Photo Credit: Lee Tonks
Great dancing requires more than just perfect technique. A great piece of dancing is formed from history and can tell an emotional story through movement. As we begin Black History Month, I felt there was no better person to highlight this week than Debbie Allen and the Debbie Allen Dance Academy (DADA). Since 2001, DADA has offered one of the leading comprehensive dance programs in Los Angeles for students of all ages and skill levels. This weekend, Feb. 7-8, Allen will hold open auditions at Debbie Allen Dance Academy (3791 Santa Rosalia Dr., Los Angeles, CA 90008) for her hit show 'FREEZE FRAME' that's scheduled to run on April 24 in Los Angeles.

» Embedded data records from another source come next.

Calculated properties

With TASK, we obtain for ordered Hf0.75Ti0.25SSe in P-3m1 a theoretical smallest direct gap of 0.548 eV.

Calculations on C6H8N2O2 in P2_1/c (at 2 GPa) with DD-RSH-CAM yield a theoretical smallest direct gap of 4.600 eV.

Calculations on C2N2S in Cmce with optB86b-vdW yield a theoretical smallest direct gap of 3.836 eV.

Calculations on IGZO (InGaZnO4) in R3m with r2SCANh yield a theoretical smallest direct gap of 2.621 eV. Experiment gives InGaZnO4 (R-3m) a band gap of 3.27 eV (powder, optical gap).

Calculations on ordered AlTe0.5Se0.5 in P-6m2 with evGW0@r2SCAN yield a theoretical smallest direct gap of 2.714 eV.

With HSEsol, we obtain for C2H4N4 in P2_1/c (at 0.5 GPa) a theoretical smallest direct gap of 6.123 eV and a directionally averaged hole effective mass (harmonic mean) of 4.677 m0.

With SCAN+rVV10, we obtain for CuGa4AlTe8 in P-42m a theoretical smallest direct gap of 0.314 eV.

Calculations on Be8CoIrAl2 in P-4m2 (under uniaxial strain of +1% in the [100] direction, other dimensions fixed) with LAK yield a theoretical smallest direct gap of 0.699 eV.

With evGW@r2SCAN, we obtain for stannous bromide (SnBr2) in Pnma (-1.5% uniaxial strain parallel to [001]) a theoretical smallest direct gap of 3.867 eV. Measurements on unstrained SnBr2 (Pnma) find a band gap of 3.4 eV.

With HSE06@PBE, we obtain for KAg2PS4 in I-42m a theoretical smallest direct gap of 2.760 eV.

With PBEsol+D3, we obtain for MgLi2SnS4 in I-42m a theoretical smallest direct gap of 2.179 eV.

Calculations on WSTe in Cm with r2SCAN+rVV10 yield a theoretical smallest direct gap of 0.776 eV.

With HSEsol, we obtain for NaCuIn2Se4 in I-42m a theoretical smallest direct gap of 0.966 eV.

With GW (G0W0@HSE06), we obtain for Y2CN2O2 in P63/mmc a theoretical smallest direct gap of 5.862 eV.

Calculations on MgZrO3 in P4mm (on the lattice of MgTiO3) with MS2 yield a theoretical smallest direct gap of 2.683 eV.

With DFT-HSE06, we obtain for KNaPH in P3m1 (+3% uniaxial strain along [11-20], other dimensions held) a theoretical smallest direct gap of 2.038 eV, a directionally averaged hole effective mass (harmonic mean) of 0.982 m0, an E_strain of 2.567 meV per atom and a σ_uniaxial (tensile > 0) of 1.244 GPa.

Calculations on LaY4AlO9 in Cm with DFT-HSE06 yield a theoretical smallest direct gap of 5.215 eV.

With DFT-r2SCAN, we obtain for MgNa2SnSe4 in I-4 a theoretical smallest direct gap of 2.270 eV.

With DFT-HSE06, we obtain for InGaAl2BP5 in Cm a theoretical smallest direct gap of 1.382 eV and a directionally averaged hole effective mass (harmonic mean) of 0.408 m0.

With HSE03, we obtain for a 2D sheet of ordered GeS0.5Se1.5 a theoretical smallest direct gap of 0.630 eV.

Calculations on Sr3CdO4 in Pm-3m with GW (G0W0@r2SCAN) yield a theoretical smallest direct gap of 2.186 eV.

With DFT-r2SCAN, we obtain for moganite (SiO2) in C2/c (+3% shear strain between [010] and [001]) a theoretical smallest direct gap of 6.759 eV. Experimentally, unstrained SiO2 (P42/mnm) has an optical gap of 8.75 eV (single crystal, 290 K, optical absorption threshold).

With DFT-r2SCAN, we obtain for AlGa4NP4 in P1 (-1.6% (001) biaxial strain) a theoretical smallest direct gap of 2.110 eV.

With MS2, we obtain for ordered W0.75Mo0.25O3 in I4mm (at 3 GPa) a theoretical smallest direct gap of 0.520 eV.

Calculated properties

- hexagonal Li3Sb (P63/mmc), Pb substituting for Li (9-fold site), 1 in 18: r2SCAN+rVV10 calculated widest gap near the Fermi level 0.989 eV, calculated gap between filled and empty levels 0.000 eV; vs measured: undoped Li3Sb (α, Na3As type, P63/mmc): band gap 1.0 eV (thermal gap, approximate)
- Ga4AsP3 (No. 215): GGA-PBE (remark: doubtful) static dielectric constant 13.9
- TlNaSb2Te4 (No. 2), neutral missing Sb atom, 32-atom cell: GGA-PBEsol mean outward shift of the defect site's first shell of neighbours -0.105 Å, largest shift of a host atom 0.350 Å
- MgCd5Te5Se (Cm): PET-OMat-S (machine-learned potential) transverse speed of sound in a polycrystal 1.599 km/s, elastic Debye temperature 163.6 K
- wurtzite InSb, (11-20) face, 9.2 Å film: SCAN ionization energy 4.90 eV; vs measured: InSb (F-43m): ionisation energy 4.8 eV (photoemission threshold)
- Cu3InO2 (No. 3), (1 0 0) face, 13.6 Å film: GGA-PBEsol surface energy 0.48 J/m2
- TaNaO3 (No. 161), (11-20) face, 5.5 Å film: r²SCAN surface energy 1.05 J/m2
- NbTaYLaO8 (No. 5): MACE-MPA-0 (machine-learned potential) formation energy -3.34 eV/atom
- AlGaN2 (No. 123), (1 1 0) face, 14.5 Å film: GGA-PBEsol surface energy 1.22 J/m2
- HgZn3Cd6Se2Te8 (No. 5): r²SCAN hole mass (harmonic mean over directions) 0.195 m_e, energy of mixing from Cd3Hg2SeTe4 and Cd3Zn2SeTe4 in the I-4m2 structure 0.332 meV/atom
- ZnCdS2 (No. 156), (11-20) face, 8.0 Å film: GGA-PBE calculated smallest direct gap 2.109 eV
- Ga3PAs2 (No. 156), neutral missing As atom (site 1 of 4), 36-atom cell, from the pure elements: GGA-PBE formation energy 2.91 eV
- wurtzite CuCl, (11-20) face, 5.7 Å film: LDA ionization energy 5.87 eV
- Ti3ZrO8 (No. 8), neutral missing Ti atom (site 2 of 3), 36-atom cell: vdW-DF-C09 net spin moment of the cell 4 μB, largest spin moment on one atom 0.660 μB
- Ni3Co3PdFe2 (No. 157): GGA-PBEsol density 9.450 g/cm³, mean distance to the nearest neighbour 2.446 Å, lattice constant a 4.356 Å, lattice constant c 6.106 Å, mean distance from Fe to its 12 nearest neighbours 2.514 Å, mean distance from Pd to its 12 nearest neighbours 2.529 Å
- NbTaN (No. 156), (11-20) face, 7.8 Å film: GGA-PBEsol surface energy 2.97 J/m2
First-principles data

In2Sr3As4 (010) surface in C2/m, #12, 8.7 Å slab
functional: HSE06
calculated energy gap: 1.08 eV

GaTi (001) surface in I41/amd, #141, 9.6 Å slab
functional: PBEsol
electronic DOS in a window of about ±0.2 eV centered on the Fermi energy: 0.763 states/eV per atom

H8N2IBr in P4mm, #99
functional: LDA
bulk modulus K: 19 GPa

La3AuS6 in P-1, Y substituting for La (7-fold site), 1 in 9
functional: r2SCAN0
calculated widest DOS gap near the Fermi level EF: 2.504 eV
calculated HOMO-LUMO energy gap ΔEHL: 2.504 eV

Ir3Si in I4/mcm, #140
functional: OFR2
electronic DOS in a window of about ±0.4 eV centered on the Fermi energy: 0.591 states/eV per atom

AcNaTe2 (11-20) surface in R-3m, #166, 4.7 Å slab
functional: HSE06
average nearest-neighbor distance ⟨dNN⟩: 3.083 Å
film thickness t from the outermost nuclear positions: 2.638 Å
separation of the closest pair of atoms: 3.065 Å

NiNbHfSi2 in C2/m, #12
functional: PBEsol
E_form: -0.86 eV atom⁻¹

SnAu5Y6 (010) surface in Cmmm, #65, 15.2 Å slab
functional: r²SCAN
γ_surf: 1.02 J/m^2

thallium arsenic selenide (Tl3AsSe3) in R3m, #160
functional: PET-OMAD-S (machine-learned potential)
E_form: -0.26 eV atom⁻¹

BaGd2O4 in Fd-3m, neutral Ba interstitial, 28-atom cell, from the pure elements
functional: SevenNet-l3i5 (machine-learned potential)
remark: doubtful: a label or description may not fit the structure that was computed
E_f: 2.51 eV

Sn2As2Se5 in P-3m1, #164, substitutional Cu on the Sn site (CuSn), 1/8 substitution
functional: r2SCAN+rVV10
unit-cell parameter a: 3.932 Å
cell length c: 16.26 Å
average distance from the dopant site to its 6 nearest neighbors: 2.892 Å
volume change per atom: -1.542 %

AlMo4Nb2Ti in R-3m, #166, neutral Al-on-Nb antisite defect (AlNb), 32-atom cell, chemical potentials of the pure elements
functional: r²SCAN
E_f: -0.05 eV

TiO2-II in Pbcn, Y substituting for Ti, 1 in 8
functional: r2SCAN+D3(BJ)-ATM
calculated widest DOS gap near the Fermi level EF: 2.796 eV
calculated HOMO-LUMO energy gap ΔEHL: 0.000 eV
experiment: TiO2 (Pbcn): band gap 3.18 eV (powder, nanostructure, valence-loss EELS and UV-VIS diffuse reflectance)

NiTiHf2 in P4/mmm, #123
functional: LDA
electronic DOS in a window of about ±0.2 eV centered on the Fermi energy: 1.062 states/eV per atom
mean Fermi velocity ⟨vF⟩: 2.783 10⁵ m/s

Al2B2P3Sb (11-20) surface in R3m, #160, 5.5 Å slab
functional: PBEsol
γ_surf: 0.97 J/m^2

Cd2Zn3Se5 in R3m, neutral Se vacancy (site 2 of 5), 40-atom cell
functional: HSE12
calculated widest DOS gap near the Fermi level EF: 2.157 eV
calculated HOMO-LUMO energy gap ΔEHL: 2.157 eV

Bi2TmO4Cl in P4/mmm, #123, substitutional S on the Cl site (SCl), 1/4 substitution
functional: PBEsol
unit-cell parameter a: 3.809 Å
cell length c: 8.759 Å
average distance from the dopant site to its 20 nearest neighbors: 3.501 Å
volume change per atom: -1.712 %

AuAsTe (110) surface in Pnma, #62, 8.5 Å slab
functional: r²SCAN
remark: doubtful: it includes the strain energy of another functional's geometry
γ_surf: 0.30 J/m^2

In2Cu9Sc in C2/m, #12, neutral interstitial H atom (H_i), 36-atom cell, chemical potentials of the pure elements
functional: r2SCAN+rVV10+SOC
remark: doubtful: it includes the strain energy of another functional's geometry
E_f: 0.07 eV

ordered TaSe0.25S2.75 in Pm, #6
functional: rev-vdW-DF2
electronic DOS in a window of about ±0.4 eV centered on the Fermi energy: 0.178 states/eV per atom

Ca2SrTe3 in Immm, #71
functional: r2SCAN+D3(BJ)
calculated direct band gap: 2.654 eV

V6HfP4 in P-6m2, #187
functional: HSE06
electronic DOS in a window of about ±0.4 eV centered on the Fermi energy: 0.562 states/eV per atom

Y4PoTe3 in Pm-3m, #221
functional: HSE06
calculated energy gap: 0.00 eV

MgCd4Se2Te3 in Cm, neutral Se-on-Te antisite (next to 3 Cd and 1 Mg), 30-atom cell, from the pure elements
functional: PET-OMat-S (machine-learned potential)
E_f: -0.38 eV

Created, written, directed, and choreographed by Allen, 'FREEZE FRAME' first premiered at the Brisbane Festival in Australia in 2013. This piece is inspired by real-life incidents and uses a fusion of dance, drama, music, spoken word, and visual arts to examine the issues of gun violence and race relations in America. 'FREEZE FRAME' aims to help people understand the challenges that confront their communities and to help them develop genuine empathy. The pre-performance and post-performance dialog will also help people understand how they can become agents of change.
Photo Credit: Debbie Allen Dance Academy
"Freeze Frame is important because it is a dance-driven narrative that addresses gun violence, racial discrimination, sexual abuse, and the issues that young people have growing up in urban America. The arts should address those things in our lives, in our society, in our communities, that need to be talked about, that need change. This is a vehicle for change," Emmy award winner Allen told Dance Network.

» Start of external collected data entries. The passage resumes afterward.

Computed values

Task: estimate the r2SCAN+rVV10 result for a TaO2(110) [P4_2/mnm]/SrTiO3(100) [Pm-3m] junction.
Answer: minimum interfacial distance 1.89 Å and interfacial dipole 0.538 eV

Q: What does r2SCAN+rVV10 give for a Pt(100) [Fm-3m]/SrZrO3(101) [Pnma] junction?
A: The minimum interfacial distance is 2.07 Å and the interfacial dipole is 1.80 eV.

Task: estimate the r2SCAN+rVV10 result for a Co2FeAl(110) [Fm-3m]/SrZrO3(001) [Pnma] junction, lattice match 2.
Answer: minimum interfacial distance 1.94 Å and interfacial dipole 1.91 eV

Task: estimate the r2SCAN+rVV10 result for an YCu5(0001) [P6/mmm]/GaSb(100) [F-43m] junction, lattice match 4.
Answer: minimum interfacial distance 2.50 Å and interfacial dipole 0.205 eV

Q: What does r2SCAN+rVV10 give for an Al(100) [Fm-3m]/HfSiO4(110) [I4_1/amd] junction?
A: The minimum interfacial distance is 1.84 Å and the interfacial dipole is 0.300 eV.

Q: What does r2SCAN+rVV10 give for a Cu(111) [Fm-3m]/ZnS(111)B [F-43m] junction, lattice match 4?
A: The minimum interfacial distance is 2.30 Å and the interfacial dipole is -0.808 eV.

Task: estimate the r2SCAN+rVV10 result for a Ni3C(01-12) [R-3c]/GeO2(100) [P4_2/mnm] junction.
Answer: minimum interfacial distance 1.86 Å and interfacial dipole -1.03 eV

Q: What does r2SCAN+rVV10 give for a V3B2(100) [P4/mbm]/BaSnO3(100) [Pm-3m] junction?
A: The minimum interfacial distance is 1.97 Å and the interfacial dipole is -0.436 eV.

Compound, Symmetry, System, experiment, Method, Remark, γ_surf [J/m2]
hcp Zn, -, "(0001) face, 20.9 Å thick", "surface energy 0.575 J/m² (hcp, single crystal, (0001) face, cleavage)", DFT (PBE), doubtful: it includes the strain energy of another functional's geometry, 0.17
MnZn, "Pm-3m, cubic", "(1 1 0) face, 8.5 Å thick", -, DFT-LDA, not the ground state, 2.60
LiMg2Sn, "Cm, monoclinic", "(0 1 0) face, 5.0 Å thick", -, DFT (PBEsol), doubtful: it includes the strain energy of another functional's geometry, 0.72
Fe2CoNi, "Pmmm, orthorhombic", "(1 1 0) face, 6.1 Å thick", -, DFT (PBEsol), -, 2.51
InGaS3, "R3c, rhombohedral", "(11-20) face, 9.5 Å thick", -, r2SCAN meta-GGA, -, 0.38
CoAl, R-3m, "(10-10) surface, 5.4 Å film", -, DFT (PBEsol), -, 1.96
Ag, "R-3m, rhombohedral", "(11-20) face, 7.1 Å thick", Ag (Fm-3m): mean surface energy 1.14 J/m² (crystal-vapor), PET-OMAD-S (machine-learned potential), -, 1.23
HfO2, "P4_2/nmc, tetragonal", "(1 0 0) face, 5.3 Å thick", -, SevenNet-0 (machine-learned potential), -, 1.60
L12 ScIn3, -, "(1 1 1) face, 7.7 Å thick", -, DFT-LDA, doubtful: it includes the strain energy of another functional's geometry, 0.88
KRbAu2, "Fm-3m, cubic", "(1 1 0) face, 14.5 Å thick", -, PBE+D3, -, 0.45
Al, Fm-3m, "(110) surface, 12.8 Å film", Al (Fm-3m): mean surface energy 1.14 J/m² (in ultra high vacuum or helium), PET-OMat-S (machine-learned potential), -, 0.92
alpha-V2O5, "Pmmn, orthorhombic", "(0 1 0) face, 11.7 Å thick", -, r2SCAN meta-GGA, -, 0.77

'FREEZE FRAME' will take place on April 24 for a one-night only concert at the Orpheum Theater in Los Angeles as a part of the Los Angeles International Dance Festival. It is part of a shared bill with Lula Washington Dance Theatre and Chloe Arnold's 'Syncopated Ladies. With original music by Stevie Wonder, James Ingram, Ricky Minor, Arturo Sandoval, and Thump, this dance-driven production provides a call for social reform in America.
Debbie Allen Dance Academy was founded in 2001 and is a non-profit organization that offers a comprehensive dance curriculum to students ages 4 and up, regardless of financial status. Student groups include academy, pre-academy, early birds, red birds, ensemble, and open classes. The founding principles of DADA are based on the belief that arts education defines discipline, creativity, and self-confidence. These principles empower individuals whether they pursue a professional performing arts career or not. This is more than dance- it's about life.
“To dance is to know real expression. To dance is to master time and space. Dance is the universal language. It is that connection to creativity that cannot be superseded by anything else.” – Debbie Allen to Los Angeles Wave Newspapers.
DADA is committed to expanding the reach of dance and theater arts with the hope of enriching, inspiring, and transforming the lives of its students. DADA outreach includes: Colibri Arts, Dance Free Days, J.O.Y. (Journey of Yourself), lecture demonstrations, a scholarship program, and a school subsidized program.
Some of Allen’s directing and producing credits include Grey’s Anatomy, Scandal, How to Get Away with Murder, and Empire. On Broadway, she was involved with Cat on a Hot Tin Roof and Carrie, and she’s been an artist-in-residence at the Kennedy Center for over 15 years. Recently, Allen choreographed DADA’s performance with Misty Copeland at this year's GRAMMY Awards.